D. Ben Knoble on 03 Jul 2018 in Blog

:shamrock: :shamrock: :shamrock:

Ok, ok, I’m not done with the emoticons yet.

Also, since tomorrow is the 4th of July :fireworks: and I don’t have work :grin: I’m not doing a TIL. Instead you’ll get the feature that spawned out of yesterday’s TIL.

Today I Learned

  1. Caching is hard
  2. Regressions are hard

Cache ! :baseball:

I’ll get to why I had time to work on this in a moment (and it’ll wind up being related to tomorrow’s feature article as well), so hang tight.

In the meantime, let me tell you about another strategy for build time improvement: cached artifacts.

It goes like this. We have a build–call it meta–that requires a lot of smaller components, each of which have their own build process. So, to build meta, we build every single component. Every. Single. Time.

This isn’t such an issue when most of the components take 0-20 seconds. But a few take several minutes, and some even break the 10 minute mark. So the overall time is quite long.

Solution: Don’t Do That

Rather than build these components every time, it would be great if we could determine which ones needed to be built (because their source code was changed), and which ones could be pulled in from a cache.
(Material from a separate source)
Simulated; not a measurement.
{"formula": "CuAl", "space_group": "C2/m", "property": "dilute substitutional solute", "of": {"solute": "Au"}, "method": {"name": "r²SCAN supercell, relaxed in a fixed cell and corrected for its strain", "program": "dft", "known_error": "In pure non-magnetic metals, plain r²SCAN missed 22 measured heats of solution by 0.13 eV on average and up to 0.5, 32 changes of volume by 0.6 Å³ and up to 3.8, with transition metals' the worst, and 18 bindings with a vacancy by 0.07 eV and up to 0.2, and all three heats at saturation were 0.3 to 0.7 eV too high; no compound was checked."}, "notes": ["One atom of Au took the place of one of Cu or Al in a supercell of 80 atoms that repeats every 10.6 Å, and the atoms were relaxed in the fixed cell. Each of six unlike sites was calculated.", "An element's sites are numbered in the order in which the structure lists them."], "values": {"replaces": "Cu", "site": ["Cu", "2a", 0, 0, 0], "heat_of_solution_from_its_element_eV": -0.54, "chemical_potential_of_the_replaced_atom_for_that_heat_from_its_element_eV": -0.32, "heat_of_solution_at_saturation_eV": 0.49, "change_of_volume_Å3_per_solute_atom": 7.8}, "structure": {"cell": {"a": 11.989, "b": 4.064, "c": 6.859, "beta": 124.98}, "sites": [["Cu", "2a", 0, 0, 0], ["Cu", "4i", 0.1088, 0, 0.4455], ["Cu", "4i", 0.2579, 0, 0.2753], ["Al", "2d", 0, 0.5, 0.5], ["Al", "4i", 0.1557, 0, 0.8499], ["Al", "4i", 0.3773, 0, 0.7591]], "relaxed_in": "r²SCAN", "starting_structure": "a measured one from the Crystallography Open Database"}, "ground_state": {"method": "r²SCAN", "program": "dft", "energy_above_hull_meV_per_atom": 0, "magnetic_order": "none"}, "notes_on_the_results": {"notes": ["Its heat of solution on Cu1 is −0.54 eV, counted from fcc Au (space group Fm-3m), so dissolving it gives off heat. That is for the growth of the host that favours the solute most, with a chemical potential, counted from the element at 0 K, of −0.32 eV for Cu, in equilibrium with solid CuAl₂ from the Materials Project. The heat would be −0.45 eV on Cu3, −0.30 eV on Cu2, −0.25 eV on Al1, −0.21 eV on Al2 and 0.18 eV on Al3, in the growth that favours each. So those differences needn't be site preferences. The Au prefers the site of Cu1 to that of Al1 by 0.39 eV where the host is grown poorest in Cu, and the site of Cu1 to that of Al1 by 0.19 eV where it is poorest in Al. At saturation the heat on Cu1 is 0.49 eV, with chemical potentials, counted from the elements at 0 K, of −0.93 eV for Au and −0.22 eV for Cu, in equilibrium with solid AuAl₂ from the Materials Project and solid Cu₉Al₄ from the Materials Project. The higher the heat at saturation, the less dissolves.", "With the Au on Cu1, relaxing moves the nearest atoms: 6 Al by 0.07 Å outwards; 4 Cu by 0.08 Å outwards. The Au stays on the site, and as nearest neighbours has 6 Al at 2.57 to 2.67 Å and 4 Cu at 2.62 Å. By the cell's stress and the host's bulk modulus, each atom of Au would swell the crystal by 7.8 Å³, or 57% of a mean atom's volume. For the fixed cell's strain, 0.01 eV has been taken off its energy there. This state has no moments, and no run started with one on the solute.", "On Cu3 the Au would change the volume by +7.8 Å³, and has 7 Al at 2.45 to 2.86 Å and 4 Cu at 2.63 to 2.76 Å. On Cu2 it would change the volume by +7.7 Å³, and has 7 Al at 2.57 to 2.74 Å and 5 Cu at 2.63 to 3.08 Å. On Al1 it would change the volume by +3.7 Å³, and has 6 Cu at 2.50 to 2.65 Å and 6 Al at 2.81 Å. On Al2 it would change the volume by +2.3 Å³, and has 6 Cu at 2.58 to 2.78 Å and 5 Al at 2.72 to 2.90 Å.", "No site between the atoms was calculated. Each cell was relaxed again after the Au had been pushed 0.3 Å off its place, so that no symmetry could hold it. That gained no more than 0.02 eV. A lower form may still have been missed. Zero-point motion and the entropy of vibrations are left out."]}, "run_times": {"this_property": ["Choice of a supercell: 3 s on 16 vCPUs (AMD EPYC).", "r²SCAN single point (10 atoms, 1,176 k-points): 2.4 min on 4 vCPUs (Intel Xeon 6975P-C).", "r²SCAN single point, 14 runs: from 34 s (10 atoms, 1,176 k-points) to 4.8 min (80 atoms, 147 k-points) on 16 vCPUs (AMD EPYC), summing to 34 min.", "r²SCAN relaxation in a fixed cell, 18 runs (80 atoms, 16 k-points): from 50 s (4 steps) to 2.0 min (5 steps) on 16 vCPUs (AMD EPYC), summing to 24 min.", "Together these used 15 vCPU-hours.", "Its runs, timed or not, include those on the perfect crystal, but not any shared ones behind its elements' energies and its competing phases."]}}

Step 1 is easy: git-diff actually has a --names-only option that has it spit out the names of files that were changed, so we can compare between commits and determine what source code was touched. Then, using a map of patterns (that match pathnames) to build components, we know what has to be built from scratch.

Step 2 is more involved. Well, computing the list of components to get from the cache is easy (it’s just the set of components minus the set of components to rebuild). But designing the cache is slightly harder.

Rather than reproduce my whole thought process, I’m going to put my proposal spec here. Note that /usr/global/ is a shared file-system, and we’re having internal discussions about using docker volumes on the local build machines, giving each machine it’s own cache. I don’t know how to do some of this stuff with docker, as I’ve never used it in this capacity before, but we’ll see what decisions end up made.

Regress Express

Our regression suite (called Express, or maybe using a tool called Express, I really don’t know) has suffered several issues over the past few workdays.

Some were infrastructure issues, others weren’t, but effectively I’ve been on and off trying to get the suite to run so I can verify my code. In the meantime, I’ve been doing things like this cache and the DHCP documents.

So, yeah, apparently that stuff is hard to get right. Though, having seen some of the code, I’m not surprised.